After an excellent earnings report for the fourth quarter of its fiscal 2025, ended Sept. 27, and an optimistic Q1 2026 forecast, Symbotic stock's meteoric rise continues. The question isn't whether or not Symbotic will succeed in transforming modern warehouses and supply chains; it's whether the company will become the gold standard and default option. If Symbotic can revolutionize the likes of Walmart's warehouses, expect to see a gold rush for the company as other major suppliers and retailers board the train.
Beating competition with actual revenue
Many robotics companies are still in the research and development phase. Symbotic, however, is signing new contracts and scaling. The company's revenue reached $2.247 billion in fiscal 2025, a 26% increase from the year prior.

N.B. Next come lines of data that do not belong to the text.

Simulation summary

TiCrSi3C5 (P3m1, #156)
functional: SevenNet-0 (machine-learned potential)
Voigt–Reuss–Hill shear modulus: 63.17 GPa
VRH-averaged elastic modulus E: 169.7 GPa
elastic stiffness coefficient c11: 280.0 GPa
elastic stiffness coefficient c12: 129.1 GPa
elastic stiffness coefficient c13: 124.5 GPa
elastic stiffness coefficient c33: 305.0 GPa

MgZn3S3Se (Amm2, #38), under biaxial strain of -1% in the (001) plane
functional: PET-OMAD-S (machine-learned potential)
volume per atom: 21 Å³/atom

LiAlSe2 (I-42d, #122)
functional: MS-B86bl
volume per atom: 24 Å³/atom

CsLaSSe (R3m)
functional: PET-OMat-S (machine-learned potential)
elastic stiffness coefficient c44: 16.89 GPa
Hill-averaged Poisson ratio: 0.264
longitudinal sound velocity v_l (polycrystalline): 3.544 km s⁻¹
polycrystalline transverse sound velocity: 2.006 km s⁻¹
Θ_D (elastic): 203.2 K

Ba2AuCu2 (R-3m, #166), cell parameters taken from Ba2RhCu2
functional: HSE12
DOS near E_F (about ±0.2 eV): 0.516 states/eV per atom

TiNiCuAl (F-43m, #216), ε_biax = +1% in the (001) plane, all other strains zero
functional: EAM (force field)
total energy per atom referenced to zero strain: 1.589 meV atom⁻¹
mean in-plane stress σ_∥ (positive = tensile): 1.651 GPa

CsAcTeSe (R3m), +1% uniaxial strain along [11-20]
functional: rev-vdW-DF2
calculated energy band gap: 1.9 eV

TiW2NbC4 (Pmm2, #25)
functional: MACE-MPA-0 (machine-learned potential)
frequency of the lowest Γ-point optical mode (negative values denote imaginary frequencies): 51.87 1/cm

Bi2S2Se (R-3m), +0.8% uniaxial strain along [1-100]
functional: PET-OMat-S+D3(BJ) (machine-learned potential)
total energy per atom referenced to zero strain: 0.289 meV atom⁻¹
σ (uniaxial, tension positive): 0.445 GPa

CoPdAs (F-43m)
functional: GGA-PBEsol
formation enthalpy: -0.2 eV atom⁻¹

SrThBr6 (R-3, #148), under biaxial strain of +2% in the (0001) plane
functional: GGA-PBEsol
remark: without LO-TO splitting
top zone-centre optical mode: 186 1/cm

CuAu2InSb2 (P-4m2, #115), cell parameters taken from AgAu2InSb2
functional: GGA-PBEsol
c-axis resistivity scaling figure of merit (ρ_0λ): 17.09 10⁻¹⁶ Ω m²

CsK2Bi (Fm-3m)
functional: DFT-LDA
volume per atom: 38 Å³/atom

CaAu5 (F-43m), on the lattice of SrAu5
functional: r²SCAN
total EPC strength λ: 0.755
300 K electron mean free path: 4.636 nm

Zr3Ir6Fe2Co (C2/m, #12)
functional: r²SCAN
remark: doubtful: it relaxed to a cell whose proportions differ from the given one's by over 8%
formation enthalpy: -0.6 eV atom⁻¹

Ca4SnTe5 (I4/mmm)
functional: GGA-PBEsol
remark: without LO-TO splitting
top zone-centre optical mode: 185 1/cm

Calculated properties

crystal & symmetry & method & average volume per atom [A^3/atom] & expt. \\
\hline
K3La2CeO6 & C2/m & r²SCAN+U & 18.4 & - \\
monoclinic C$_{16}$H$_{16}$ClNO$_{3}$S & P2$_{1}$ & r²SCAN+rVV10 & 9.9 & - \\
trigonal lithium cerium copper phosphide LiCeCuP$_{2}$ & P3m1 & r2SCAN meta-GGA & 18.1 & - \\
tetragonal Ba-Au-Ga-Sn compound Ba$_{2}$Au$_{3}$GaSn$_{4}$ & P$\bar{4}$m2 & r2SCAN meta-GGA & 26.4 & - \\
tetragonal Co$_{4}$La$_{2}$GeSi$_{3}$ & P4mm & r2SCAN meta-GGA & 16.5 & - \\
tetragonal barium zinc indium germanide Ba$_{2}$Zn$_{3}$InGe$_{4}$ & P$\bar{4}$m2 & r2SCAN meta-GGA & 22.8 & - \\
orthorhombic Hf-V-Ga compound HfV$_{6}$Ga$_{6}$ & Immm & r2SCAN meta-GGA & 15.5 & - \\
TlAgPuBr6 & P-31c & r²SCAN+rVV10 & 34.7 & - \\
Ti5Te6Se2 & C2/m & r²SCAN+rVV10 & 24.9 & - \\
K3TcO3 & Cmcm & r2SCAN meta-GGA & 20.4 & - \\
monoclinic C$_{18}$H$_{12}$Br$_{2}$ & P2$_{1}$/c & r²SCAN+rVV10 & 10.6 & - \\
triclinic rubidium platinum fluoride RbPtF$_{6}$ & P$\bar{1}$ & r2SCAN meta-GGA & 15.7 & - \\
orthorhombic Zr-Co-Rh compound Zr$_{6}$CoRh$_{5}$ & Immm & r2SCAN meta-GGA & 17.6 & - \\
triclinic C$_{16}$H$_{14}$F$_{3}$NO$_{3}$ & P$\bar{1}$ & r²SCAN+rVV10 & 9.2 & - \\
triclinic V$_{2}$MgO$_{2}$F$_{6}$ & P1 & r²SCAN+U & 14.6 & - \\
tetragonal Hf-Zn-Al compound HfZnAl$_{2}$ & P4/mmm & r2SCAN meta-GGA & 16.3 & - \\
orthorhombic Ba-Ca-Mg compound BaCa$_{4}$Mg$_{2}$ & Cmmm & r2SCAN meta-GGA & 42.1 & - \\
tetragonal Nb-Zn-Ga compound NbZnGa$_{2}$ & P4/mmm & r2SCAN meta-GGA & 15.3 & - \\
Gd2Nb3Ge4 & Pnma & r2SCAN meta-GGA & 19.1 & - \\
orthorhombic cadmium aluminum sulfide CdAl$_{4}$S$_{7}$ & Pmn2$_{1}$ & r²SCAN+rVV10 & 25.1 & - \\
tetragonal Ba-Ag-Ga-Sn compound Ba$_{2}$Ag$_{4}$GaSn$_{3}$ & P$\bar{4}$m2 & r2SCAN meta-GGA & 26.1 & - \\
monoclinic indium ruthenium fluoride InRuF$_{6}$ & C2/m & r²SCAN+rVV10 & 13.1 & - \\
orthorhombic rhodium indium germanide Rh$_{2}$InGe & Pmmn & r2SCAN meta-GGA & 17.2 & - \\
monoclinic gold antimonide Au$_{7}$Sb & C2/m & r2SCAN meta-GGA & 18.5 & - \\
trigonal thallium tin vanadium fluoride Tl$_{3}$SnV$_{2}$F$_{9}$ & P$\bar{3}$m1 & r²SCAN+U & 16.4 & - \\
trigonal Fe-Co-Ir compound Fe$_{4}$CoIr$_{7}$ & P$\bar{3}$m1 & r2SCAN meta-GGA & 13.4 & - \\
monoclinic radium chromium fluoride RaCrF$_{6}$ & C2/m & r²SCAN+U & 14.7 & - \\
cubic Pd-Mn-In compound Pd$_{2}$MnIn & Fm$\bar{3}$m & r2SCAN meta-GGA & 16.2 & - \\
orthorhombic lithium strontium niobium oxide Li$_{6}$Sr$_{3}$Nb$_{2}$O$_{11}$ & Pmma & r2SCAN meta-GGA & 11.6 & volume 11.65 Å³/atom (298 K, diffraction) \\
Ca2FeMoO6 & C2/m, no. 12 & r²SCAN+U & 11.8 & Ca2FeMoO6 (P21/c): volume 11.52 Å³/atom (diffraction) \\
orthorhombic La-Cu-Au compound La$_{2}$Cu$_{3}$Au & Fmmm & r2SCAN meta-GGA & 21.7 & - \\
rhombohedral gadolinium lutetium arsenide GdLuAs$_{2}$ & R$\bar{3}$m & r2SCAN meta-GGA & 24.2 & - \\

Simulation summary

crystal  symmetry  case  method  remark  axial ⁹¹Zr hyperfine coupling b (A∥ = a + 2b) [MHz]
monoclinic O2Zr  #14  H–vacancy complex (H_{i}–v_{O}), charge -2, spin 1/2, on the O site with 4 Zr at a mean 2.21 Å, about C1 symmetry, nucleus: Zr with 1 H at 2.07 Å and 6 O at 2.07 to 2.31 Å, 3.27 Å from the atom with the most spin  r2SCAN on HSE06 geometries  hardly checked against measurements for such a metal; the orbital term is left out, and may be large; the isotropic part lacks core polarization; in a test radical the isotropic part was over 25% off the all-electron value  4.05
HfZrO4  Pc  vacancy of O, polar orthorhombic phase, Hf and Zr in alternate (001) planes, charge -1, spin 1/2, on the O site with 2 Hf and 2 Zr at a mean 2.19 Å, about C1 symmetry, nucleus: Zr with 6 O at 2.10 to 2.42 Å, with the most spin  DD-PBE0 on HSE06 geometries  hardly checked against measurements for such a metal; the orbital term is left out, and may be large; the isotropic part lacks core polarization  7.38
crystal & case & theory & remark & reaction enthalpy at 298 K [eV] \\
\hline
reaction 3 Ir(EtCp)(cod)(g) + 5 SiH4(g) → Ir3Si5(s) + 3 cyclo[C(CHCH3)CHCHCHCH](g) + 6 C2H4(g) + 3 C2H2(g) + 5/2 H2(g) + 6 CH4(g) & cod: 1,5-cyclooctadiene & ωB97M-V with measured sublimation enthalpies and rev-vdW-DF2's formation energy of the solid & this method missed its lab check & 1.19 \\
Computed values

With PBEsol, we obtain for MoNi7 [Fm-3m] a lowest zone-center optical phonon frequency (negative if imaginary) of 115.5 cm^-1.

Calculations on CoNi2 [C2/m] with MEAM (force field) yield a lowest zone-center optical phonon frequency (negative if imaginary) of 191.7 cm^-1.

Calculations on C14H14N4O6 [P-1] with rVV10 yield a lowest zone-center optical phonon frequency (negative if imaginary) of 44.29 cm^-1.

Calculations on BaMg2Si2O7 [C2/c] (+2% uniaxial strain along [100], other dimensions held) with r2SCAN yield a lowest zone-center optical phonon frequency (negative if imaginary) of 55.07 cm^-1, a mean clamped-ion dielectric constant of 2.721 and a static refractive index n(0) averaged over directions of 1.650.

First-principles data

| Compound | System | Theory | Remark | E_TS − E(gas-phase reactant) [eV] |
|---|---|---|---|---|
| surface reaction CO₂_ads → CO_ads + O_ads on Mo(110) with 6.2 × 10¹⁴ cm⁻² of preadsorbed O | 1.12 nm² cell | rev-vdW-DF2 | this method missed its lab check on clean surfaces' barriers; the layer rearranges into a higher form than its reference, and a lower one may exist; any barrier to entering the layer is left out | -0.65 |
| dissociation of adsorbed O₂ into 2 O adatoms on Ru(0001) at a Cp coverage of 1.3 nm⁻² | 1.59 nm² cell | rev-vdW-DF2 | this method missed its lab check on clean surfaces' barriers; any barrier to entering the layer is left out | -2.37 |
cubic KCaAs in F-43m; hybrid DFT (HSE06); theoretical E_g (direct) 2.17 eV; crystal density 2.58 g/cm3; formation energy with respect to competing phases 169 meV/atom
KTlTe2 in I4/mcm; HSEsol; theoretical E_g (direct) 1.08 eV; crystal density 6.10 g/cm3; formation energy with respect to competing phases -7 meV/atom
monoclinic CaCd(SeO3)2 in P21/c; hybrid DFT (HSE06); theoretical E_g (direct) 5.39 eV
tetragonal Ra2TeF2 in P4/mmm; r2SCANh; theoretical E_g (direct) 2.79 eV; crystal density 6.99 g/cm3; formation energy with respect to competing phases 38 meV/atom
Janus SnSeS in P3m1; hybrid DFT (HSE06); theoretical E_g (direct) 2.19 eV
orthorhombic FeScO3 in Pnma; r2SCAN+U; theoretical E_g (direct) 2.60 eV
RbPbSb in P63mc; hybrid DFT (HSE06); theoretical E_g (direct) 0.81 eV
orthorhombic IrSBr in Pmmn; hybrid DFT (HSE06); theoretical E_g (direct) 1.14 eV
rhombohedral Cs4AgBiSe in R3m; hybrid DFT (HSE06); theoretical E_g (direct) 1.07 eV
tetragonal LaTaO4 in I41/amd; hybrid DFT (HSE06); theoretical E_g (direct) 6.15 eV
orthorhombic MgBeTe2 in Pna21; hybrid DFT (HSE06); theoretical E_g (direct) 3.25 eV
rhombohedral MgIn2S4 in R-3m; hybrid DFT (HSE06); theoretical E_g (direct) 2.03 eV
tetragonal YTaO4 in I41/amd; DFT-PBE; theoretical E_g (direct) 4.46 eV [observed: YTaO4 (C2/c): optical gap 5.0 eV (single crystal, absorption edge from Tauc plots of polarized transmittance)]
monoclinic Li2Fe3RuO8 in C2/m; r2SCAN+U; theoretical E_g (direct) 0.71 eV
RbPd3AsTe3 in R3m; hybrid DFT (HSE06); theoretical E_g (direct) 0.61 eV
orthorhombic Y4BiO4Br in Imma; hybrid DFT (HSE06); theoretical E_g (direct) 1.88 eV
cubic Na3MoF6 in Fm-3m; r2SCAN+U; theoretical E_g (direct) 3.20 eV
tetragonal TlBiO2 in P4mm; HSE06+D3; theoretical E_g (direct) 2.42 eV; crystal density 9.85 g/cm3; formation energy with respect to competing phases 29 meV/atom
tetragonal ZnTe in P42/mnm; HSEsol; theoretical E_g (direct) 2.33 eV; crystal density 5.44 g/cm3 [observed: ZnTe (F-43m): band gap 2.39 eV (2 K); ZnTe (cubic, F-43m): density 5.51 g/cm³ (298 K)]
trigonal Li2HfF6 in P-31m; hybrid DFT (HSE06); theoretical E_g (direct) 10.05 eV; crystal density 5.08 g/cm3; formation energy with respect to competing phases -25 meV/atom
orthorhombic Cs4Cu2Cd5Se8 in I222; r2SCAN+rVV10; theoretical E_g (direct) 1.04 eV
Ni2CrO5 in I41/amd; r2SCAN+U; theoretical E_g (direct) 0.74 eV
tetragonal NaMoBr4 in I41md; hybrid DFT (HSE06); theoretical E_g (direct) 2.54 eV
NaBa2ZrN3 in P4/nmm, no spin; DFT (r2SCAN); theoretical E_g (direct) 0.52 eV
Computed values

Calculations on CdHgSSe in Pmm2 with DFT-PBEsol yield a formation energy from the elements of -0.40 eV/atom.

Calculations on PtPdNi2Si4 in Pm with DFT (r2SCAN) (remark: doubtful: it includes the strain energy of another functional's geometry) yield a formation energy from the elements of -0.50 eV/atom.

Measurements on MoC (phase not stated) find a formation enthalpy of -28.5 kJ/mol (298.15 K). Calculations on MoC in P6_3/mmc with DFT (LDA) yield a formation energy from the elements of 0.02 eV/atom.

With DFT-PBEsol, we obtain for Al5PAs3Sb in R3m a formation energy from the elements of -0.37 eV/atom.

With PBE+U, we obtain for orthorhombic perovskite NaMnF3 a formation energy from the elements of -2.98 eV/atom.

Calculations on Mo3AlC2 MAX phase with PET-OMAD-S (machine-learned potential) yield a formation energy from the elements of -0.13 eV/atom.

With PET-OMat-S (machine-learned potential), we obtain for a sheet of MoSeTe a formation energy from the elements of -0.27 eV/atom.

With PET-OMat-S (machine-learned potential), we obtain for Co3Pt2Cu2 in I4/mmm a formation energy from the elements of -0.06 eV/atom.

Calculations on Pb2BiTaS6 in C2/m with PET-OMat-S (machine-learned potential) yield a formation energy from the elements of -0.53 eV/atom.

Calculations on Ti4NbN5 in R-3m with SevenNet-0 (machine-learned potential) yield a formation energy from the elements of -1.63 eV/atom.

Calculations on HfZr2GeO8 in Cm with SCAN (remark: doubtful: it includes the strain energy of another functional's geometry) yield a formation energy from the elements of -3.28 eV/atom.

With PET-OMat-S (machine-learned potential), we obtain for IrNi3GeSi3 in Pm a formation energy from the elements of -0.47 eV/atom.

Calculations on NaGaH4 in P4_2/nmc with DFT-PBEsol (remark: doubtful) yield a formation energy from the elements of -0.05 eV/atom.

Calculations on HfTiTe4 in Pc with PET-MAD-S 1.6 (machine-learned potential) yield a formation energy from the elements of -0.71 eV/atom.

Calculations on Hf2AlC3 in P-3m1 with revPBE (remark: doubtful: it includes the strain energy of another functional's geometry) yield a formation energy from the elements of -0.42 eV/atom.

With PET-OMAD-S (machine-learned potential), we obtain for Mg2ZnPb2 in P2/c (remark: doubtful: it relaxed to a cell whose proportions differ from the given one's by over 8%) a formation energy from the elements of 0.06 eV/atom.

Calculations on Al5Co2MnPtNi in Pm with PET-OMat-S (machine-learned potential) yield a formation energy from the elements of -0.60 eV/atom.

Calculations on Fe2PtNi2 in R-3m with DFT (LDA) (remark: doubtful: it includes the strain energy of another functional's geometry) yield a formation energy from the elements of 0.05 eV/atom.

Calculations on NbVN2 in Cm with rev-vdW-DF2 (remark: doubtful: it includes the strain energy of another functional's geometry) yield a formation energy from the elements of -1.37 eV/atom.

With PBE+U, we obtain for RbMnO2 in P1 a formation energy from the elements of -1.93 eV/atom.

With PBE+D3(BJ), we obtain for BaTl2 in P63/mmc a formation energy from the elements of -0.42 eV/atom.

With optB88-vdW, we obtain for NbSSe in P63mc a formation energy from the elements of -1.06 eV/atom.

With DFT (LDA), we obtain for Cd2GeSiO6 in R3 (remark: doubtful: it includes the strain energy of another functional's geometry) a formation energy from the elements of -1.98 eV/atom.

With DFT (r2SCAN), we obtain for ordered Hf0.2Ti0.8N in I4/m a formation energy from the elements of -1.97 eV/atom.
Computed values

## W$_{2}$P$_{3}$ (space group P6$_{3}$/mmc, hexagonal)
HSE06+D3(BJ) results
density of states within about 0.2 eV of the Fermi level: 0.470 states/eV per atom

## WMo5 (space group C2/m)
hybrid DFT (HSE06) results
density of states within about 0.2 eV of the Fermi level: 0.422 states/eV per atom

## SnMn$_{3}$Ge$_{2}$ (space group P6/mmm, hexagonal)
PBEsol+SOC results
density of states within about 0.2 eV of the Fermi level: 0.486 states/eV per atom
largest spin moment on one atom: 2.091 μB
largest orbital moment on one atom, in size: 0.028 μB

## NbRu2Al (space group Fm-3m)
rev-vdW-DF2 results
density of states within about 0.2 eV of the Fermi level: 0.074 states/eV per atom

## Heusler GaCo$_{2}$Hf
WC results
density of states within about 0.2 eV of the Fermi level: 0.412 states/eV per atom
mean Fermi velocity: 3.438 10⁵ m/s
spin polarisation near the Fermi level: 70.15 %
largest spin moment on one atom: 0.576 μB

## Bi$_{3}$GaHf$_{2}$ (space group P$\bar{4}$m2, tetragonal), (001)-plane biaxial strain: -4.5%, cell clamped out of plane
hybrid DFT (HSE06) results
density of states within about 0.2 eV of the Fermi level: 0.288 states/eV per atom
energy relative to the unstrained cell: 73.49 meV/atom
mean in-plane stress, positive in tension: -12.38 GPa

## fcc Pt
DFT-PBEsol results
density of states within about 0.2 eV of the Fermi level: 1.794 states/eV per atom
mean Fermi velocity: 4.367 10⁵ m/s
shear modulus (Hill average): 66.20 GPa
Young's modulus (Hill average): 184.6 GPa
elastic constant C11: 359.0 GPa
elastic constant C12: 256.1 GPa
lab value: shear modulus = 62 GPa, Young's modulus = 170 GPa (polycrystal, wire), C11 = 346.7 GPa (fcc, 298 K), C12 = 245.8 GPa (single crystal, 300 K, inelastic X-ray scattering)

## CuLuSi (space group P6$_{3}$mc, hexagonal), (0001)-plane biaxial strain: +3%, cell clamped out of plane
WC results
density of states within about 0.2 eV of the Fermi level: 0.169 states/eV per atom
energy relative to the unstrained cell: 26.52 meV/atom
mean in-plane stress, positive in tension: 7.819 GPa

## GaAl3N2Bi2 (space group Cmm2), on the lattice of GaAl3N2Sb2
DFT (LDA) results
density of states within about 0.2 eV of the Fermi level: 0.227 states/eV per atom

## AuTi$_{3}$N (space group P6$_{3}$/mmc, hexagonal)
DFT-PBEsol results
density of states within about 0.2 eV of the Fermi level: 0.856 states/eV per atom
shear modulus (Hill average): 77.94 GPa
Young's modulus (Hill average): 203.0 GPa
elastic constant C11: 301.0 GPa
elastic constant C12: 120.3 GPa
elastic constant C13: 95.29 GPa

## NiAuY (space group Imma, orthorhombic)
hybrid DFT (HSE06) results
density of states within about 0.2 eV of the Fermi level: 0.463 states/eV per atom

## PdSe (space group P4$_{2}$/mmc, tetragonal), P = 1.5 GPa
DFT (LDA) results
density of states within about 0.2 eV of the Fermi level: 0.295 states/eV per atom
mean Fermi velocity: 2.772 10⁵ m/s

Symbotic financials are gaining strength as the company reported significant increases in revenue; adjusted earnings before interest, taxes, depreciation, and amortization (EBITDA); free cash flow; and adjusted gross profit margin in its Q4 earnings. The robotics company based out of Wilmington, Massachusetts, boasts an impressive backlog of orders totaling approximately $22.5 billion.
Even more impressive is the list of blue-chip companies using Symbotic's systems. Powerhouses such as Walmart, Target, and C&S Wholesale are a few of the well-known names signed to multi-year deals with Symbotic.
Labor shortages and the need for cost reductions make Symbotic's abilities appealing to major suppliers and retailers worldwide. Symbotic has also shown that it is effective in using AI to optimize its customers' operations. This particular expertise should help Symbotic improve its own margins, particularly where costly hardware hurts the balance sheet.
Symbotic's partnership with SoftBank is enabling the company's entry into a global marketplace, starting with Europe and Asia. This is an important step for the company and one in which its ability to execute will be tested.
The key to success is keeping R&D costs down
Symbotic faces significant headwinds in future research and development costs. The engineering, hardware, and testing needed prior to deploying its systems are expensive and will likely only get more so. Symbotic's overall expenses have grown, but not at a faster pace than revenue. The company will need to keep expenses in check as it invests capital in developing new technologies, which is required to maintain a competitive edge.